Task objective
Would you give the data below back exactly as it reads?

Data provided
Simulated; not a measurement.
{"formula": "Pd3RhTe8", "space_group": "C2/m", "property": "plasma frequency and Fermi velocity", "method": {"name": "r²SCAN+rVV10", "program": "The DFT code and BoltzTraP2 26.3.1", "known_error": "In our tests on 28 metals, its plasma frequencies missed the measured ones by 13% in the median and were mostly too high, most of all in the magnets Fe and FeSn, at 1.7 and 2.6 times the measured."}, "notes": ["BoltzTraP2 interpolated the bands from 4008 irreducible k-points. The sums over the Fermi surface are at 300 K, without spin–orbit coupling. The plasma frequency is Drude's, unscreened. All electrons are taken to have one mean free path λ, which isn't calculated. Correlations that make electrons heavier are left out."], "values": {"plasma_frequency_eV": 3.79, "rms_fermi_velocity_1e5_m_per_s": 6.48, "resistivity_times_mean_free_path_1e-16_ohm_m2": 24.6, "lowest_plasma_frequency_eV": 3.17, "highest_plasma_frequency_eV": 4.24, "resistivity_times_mean_free_path_along_best_axis_1e-16_ohm_m2": 20.9, "resistivity_times_mean_free_path_along_worst_axis_1e-16_ohm_m2": 32.3}, "structure": {"cell": {"a": 10.423, "b": 8.062, "c": 8.729, "beta": 126.95}, "sites": [["Pd", "2a", 0, 0, 0], ["Pd", "4f", 0.25, 0.25, 0.5], ["Rh", "2b", 0, 0.5, 0], ["Te", "4i", 0.2081, 0, 0.6707], ["Te", "4i", 0.2973, 0, 0.3338], ["Te", "8j", 0.0514, 0.2553, 0.8399]], "relaxed_in": "r²SCAN+rVV10", "starting_structure": "a calculated one from the Alexandria database"}, "ground_state": {"method": "r²SCAN+rVV10", "program": "dft", "energy_above_hull_meV_per_atom": 1, "magnetic_order": "none"}, "notes_on_the_results": {"notes": ["The plasma frequency is 4.24 eV along b, 3.88 at 16° from the normal to the ab plane and 3.17 at 16° from a, with a root mean square of 3.79. On their own k-mesh, these sums have 0.32 states per eV and atom at the Fermi level.", "The resistivity times λ is 20.9 × 10⁻¹⁶ Ω m² along b, 23.0 at 8° from the normal to the ab plane and 32.3 at 8° from a, with a harmonic mean of 24.6."]}, "run_times": {"this_property": ["r²SCAN+rVV10 single point with band energies, 13 runs (12 atoms, 160 k-points): from 15 s (bands at 88 k-points) to 57 s (bands at 1,002 k-points) on 16 vCPUs (AMD EPYC), summing to 8.4 min.", "BoltzTraP2, band interpolation and Boltzmann transport, 4 runs (12 atoms, 9 bands): from 8 s (88 irreducible k-points) to 14 s (1,433 irreducible k-points) on 4 vCPUs (AMD EPYC), summing to 41 s.", "BoltzTraP2, band interpolation and Boltzmann transport (12 atoms, 9 bands, 4,008 irreducible k-points): 49 s on 32 vCPUs (AMD EPYC).", "Together these used 2.7 vCPU-hours."]}}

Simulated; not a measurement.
{"formula": "CuVO4", "space_group": "Imma", "property": "vacancy", "of": {"defect": "O vacancy", "site": ["O", "8i", 0.2406, 0.25, 0.5796], "charge": 0}, "method": {"name": "r²SCAN+rVV10 supercell, relaxed in a fixed cell", "program": "dft", "known_error": "In 25 pure metals the vacancy's energy was 0.3 eV from the measured one on average and up to 1.1 eV off, and O's in twelve oxides 0.8 eV and up to 1.9; no alloy or metallic compound was checked, and of magnetic compounds only two oxides, whose O vacancies were 0.3 and 0.9 eV too high."}, "notes": ["It is in a supercell of 96 atoms that repeats every 11.1 Å.", "Only the neutral defect was calculated, though in a crystal with a gap a charged one may cost less.", "An element's sites are numbered in the order in which the structure lists them."], "caution": "Some of these results are doubtful; see the notes after them.", "structure": {"cell": {"a": 5.588, "b": 6.104, "c": 7.448}, "sites": [["Cu", "4c", 0.25, 0.25, 0.25], ["V", "4e", 0, 0.25, 0.711], ["O", "8h", 0, 0.057, 0.2327], ["O", "8i", 0.2406, 0.25, 0.5796]], "relaxed_in": "r²SCAN+rVV10", "starting_structure": "a calculated one from the Alexandria database"}, "values": {"formation_energy_with_its_atom_put_in_its_element_eV": 0.71, "the_same_with_no_atom_moved_eV": 3.24, "element_as": "O₂ molecules", "change_of_net_moment_muB": 2.0}, "ground_state": {"method": "r²SCAN+rVV10", "program": "dft", "energy_above_hull_meV_per_atom": 83, "magnetic_order": "none"}, "notes_on_the_results": {"notes": ["Of the sites that DFT relaxed, the cheapest is O2.", "Relaxing moves the nearest atom, V, by 0.57 Å outwards. The distances that shorten by 0.4 Å or more, to under 3.6 Å, are 1 O–V from 2.13 to 1.68 Å and 2 O–V from 4.06 to 3.60 Å.", "The crystal's gap in r²SCAN+rVV10 is 0.46 eV, and the vacancy leaves 2.0 electrons in it, about 0.3 eV above the valence band (from 0.1 to 0.6 eV in this cell). In so small a cell, the vacancy's energy can lie 0.5 eV from a lone one's.", "A learned potential (PET-OMat) gave DFT its first guesses. It also pushed the atoms around this vacancy to look for other minima, and the lowest that it reached in that way led DFT to the same energy as another starting structure. From the undistorted crystal, DFT reached the same energy. Also relaxed: O1 from a pushed guess, 0.69 eV higher (its largest move is O's 0.48 Å, its shortest new contact is Cu–O at 2.04 Å and its highest filled level lies about 0.1 eV above the valence band); O1 from its first guess, 1.00 eV higher (its largest move is V's 0.23 Å).", "The crystal lies above a mixture that has elemental O, so O's chemical potential in it may be above the element's, which would raise the energy by as much.", "The remaining notes are on the crystal's structure and ground state.", "Learned potentials relaxed some other structures of this formula and put them higher, and DFT didn't calculate them, so one may still be lower.", "In r²SCAN+rVV10, a gap as narrow as this crystal's is often half the real one, or less."]}, "run_times": {"this_property": ["The learned potential PET-OMat, relaxations of a supercell with a vacancy (95 atoms, 2 defect positions): 1.7 min on 16 vCPUs (Intel Xeon).", "r²SCAN+rVV10 relaxation in a fixed cell, 11 runs (2×2×2 k-mesh): from 49 s (96 atoms, 7 steps) to 12 min (95 atoms, spin-polarised, 9 steps) on 16 vCPUs (Intel Xeon), summing to 30 min.", "r²SCAN+rVV10 single point, 16 runs: from 39 s (95 atoms, 2×2×2 k-mesh, spin-polarised) to 5.3 min (95 atoms, 45 k-points, spin-polarised) on 16 vCPUs, summing to 33 min.", "r²SCAN+rVV10 single point, 2 runs (12 atoms): 8 s (4×4×4 k-mesh) and 17 s (360 k-points) on 4 vCPUs (Intel Xeon).", "Together these used 17 vCPU-hours.", "Its runs, timed or not, include those on the perfect crystal, but not any shared ones behind its element's energy."]}}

Solved exercise
Simulated; not a measurement.
{"formula": "Pd3RhTe8", "space_group": "C2/m", "property": "plasma frequency and Fermi velocity", "method": {"name": "r²SCAN+rVV10", "program": "The DFT code and BoltzTraP2 26.3.1", "known_error": "In our tests on 28 metals, its plasma frequencies missed the measured ones by 13% in the median and were mostly too high, most of all in the magnets Fe and FeSn, at 1.7 and 2.6 times the measured."}, "notes": ["BoltzTraP2 interpolated the bands from 4008 irreducible k-points. The sums over the Fermi surface are at 300 K, without spin–orbit coupling. The plasma frequency is Drude's, unscreened. All electrons are taken to have one mean free path λ, which isn't calculated. Correlations that make electrons heavier are left out."], "values": {"plasma_frequency_eV": 3.79, "rms_fermi_velocity_1e5_m_per_s": 6.48, "resistivity_times_mean_free_path_1e-16_ohm_m2": 24.6, "lowest_plasma_frequency_eV": 3.17, "highest_plasma_frequency_eV": 4.24, "resistivity_times_mean_free_path_along_best_axis_1e-16_ohm_m2": 20.9, "resistivity_times_mean_free_path_along_worst_axis_1e-16_ohm_m2": 32.3}, "structure": {"cell": {"a": 10.423, "b": 8.062, "c": 8.729, "beta": 126.95}, "sites": [["Pd", "2a", 0, 0, 0], ["Pd", "4f", 0.25, 0.25, 0.5], ["Rh", "2b", 0, 0.5, 0], ["Te", "4i", 0.2081, 0, 0.6707], ["Te", "4i", 0.2973, 0, 0.3338], ["Te", "8j", 0.0514, 0.2553, 0.8399]], "relaxed_in": "r²SCAN+rVV10", "starting_structure": "a calculated one from the Alexandria database"}, "ground_state": {"method": "r²SCAN+rVV10", "program": "dft", "energy_above_hull_meV_per_atom": 1, "magnetic_order": "none"}, "notes_on_the_results": {"notes": ["The plasma frequency is 4.24 eV along b, 3.88 at 16° from the normal to the ab plane and 3.17 at 16° from a, with a root mean square of 3.79. On their own k-mesh, these sums have 0.32 states per eV and atom at the Fermi level.", "The resistivity times λ is 20.9 × 10⁻¹⁶ Ω m² along b, 23.0 at 8° from the normal to the ab plane and 32.3 at 8° from a, with a harmonic mean of 24.6."]}, "run_times": {"this_property": ["r²SCAN+rVV10 single point with band energies, 13 runs (12 atoms, 160 k-points): from 15 s (bands at 88 k-points) to 57 s (bands at 1,002 k-points) on 16 vCPUs (AMD EPYC), summing to 8.4 min.", "BoltzTraP2, band interpolation and Boltzmann transport, 4 runs (12 atoms, 9 bands): from 8 s (88 irreducible k-points) to 14 s (1,433 irreducible k-points) on 4 vCPUs (AMD EPYC), summing to 41 s.", "BoltzTraP2, band interpolation and Boltzmann transport (12 atoms, 9 bands, 4,008 irreducible k-points): 49 s on 32 vCPUs (AMD EPYC).", "Together these used 2.7 vCPU-hours."]}}

Simulated; not a measurement.
{"formula": "CuVO4", "space_group": "Imma", "property": "vacancy", "of": {"defect": "O vacancy", "site": ["O", "8i", 0.2406, 0.25, 0.5796], "charge": 0}, "method": {"name": "r²SCAN+rVV10 supercell, relaxed in a fixed cell", "program": "dft", "known_error": "In 25 pure metals the vacancy's energy was 0.3 eV from the measured one on average and up to 1.1 eV off, and O's in twelve oxides 0.8 eV and up to 1.9; no alloy or metallic compound was checked, and of magnetic compounds only two oxides, whose O vacancies were 0.3 and 0.9 eV too high."}, "notes": ["It is in a supercell of 96 atoms that repeats every 11.1 Å.", "Only the neutral defect was calculated, though in a crystal with a gap a charged one may cost less.", "An element's sites are numbered in the order in which the structure lists them."], "caution": "Some of these results are doubtful; see the notes after them.", "structure": {"cell": {"a": 5.588, "b": 6.104, "c": 7.448}, "sites": [["Cu", "4c", 0.25, 0.25, 0.25], ["V", "4e", 0, 0.25, 0.711], ["O", "8h", 0, 0.057, 0.2327], ["O", "8i", 0.2406, 0.25, 0.5796]], "relaxed_in": "r²SCAN+rVV10", "starting_structure": "a calculated one from the Alexandria database"}, "values": {"formation_energy_with_its_atom_put_in_its_element_eV": 0.71, "the_same_with_no_atom_moved_eV": 3.24, "element_as": "O₂ molecules", "change_of_net_moment_muB": 2.0}, "ground_state": {"method": "r²SCAN+rVV10", "program": "dft", "energy_above_hull_meV_per_atom": 83, "magnetic_order": "none"}, "notes_on_the_results": {"notes": ["Of the sites that DFT relaxed, the cheapest is O2.", "Relaxing moves the nearest atom, V, by 0.57 Å outwards. The distances that shorten by 0.4 Å or more, to under 3.6 Å, are 1 O–V from 2.13 to 1.68 Å and 2 O–V from 4.06 to 3.60 Å.", "The crystal's gap in r²SCAN+rVV10 is 0.46 eV, and the vacancy leaves 2.0 electrons in it, about 0.3 eV above the valence band (from 0.1 to 0.6 eV in this cell). In so small a cell, the vacancy's energy can lie 0.5 eV from a lone one's.", "A learned potential (PET-OMat) gave DFT its first guesses. It also pushed the atoms around this vacancy to look for other minima, and the lowest that it reached in that way led DFT to the same energy as another starting structure. From the undistorted crystal, DFT reached the same energy. Also relaxed: O1 from a pushed guess, 0.69 eV higher (its largest move is O's 0.48 Å, its shortest new contact is Cu–O at 2.04 Å and its highest filled level lies about 0.1 eV above the valence band); O1 from its first guess, 1.00 eV higher (its largest move is V's 0.23 Å).", "The crystal lies above a mixture that has elemental O, so O's chemical potential in it may be above the element's, which would raise the energy by as much.", "The remaining notes are on the crystal's structure and ground state.", "Learned potentials relaxed some other structures of this formula and put them higher, and DFT didn't calculate them, so one may still be lower.", "In r²SCAN+rVV10, a gap as narrow as this crystal's is often half the real one, or less."]}, "run_times": {"this_property": ["The learned potential PET-OMat, relaxations of a supercell with a vacancy (95 atoms, 2 defect positions): 1.7 min on 16 vCPUs (Intel Xeon).", "r²SCAN+rVV10 relaxation in a fixed cell, 11 runs (2×2×2 k-mesh): from 49 s (96 atoms, 7 steps) to 12 min (95 atoms, spin-polarised, 9 steps) on 16 vCPUs (Intel Xeon), summing to 30 min.", "r²SCAN+rVV10 single point, 16 runs: from 39 s (95 atoms, 2×2×2 k-mesh, spin-polarised) to 5.3 min (95 atoms, 45 k-points, spin-polarised) on 16 vCPUs, summing to 33 min.", "r²SCAN+rVV10 single point, 2 runs (12 atoms): 8 s (4×4×4 k-mesh) and 17 s (360 k-points) on 4 vCPUs (Intel Xeon).", "Together these used 17 vCPU-hours.", "Its runs, timed or not, include those on the perfect crystal, but not any shared ones behind its element's energy."]}}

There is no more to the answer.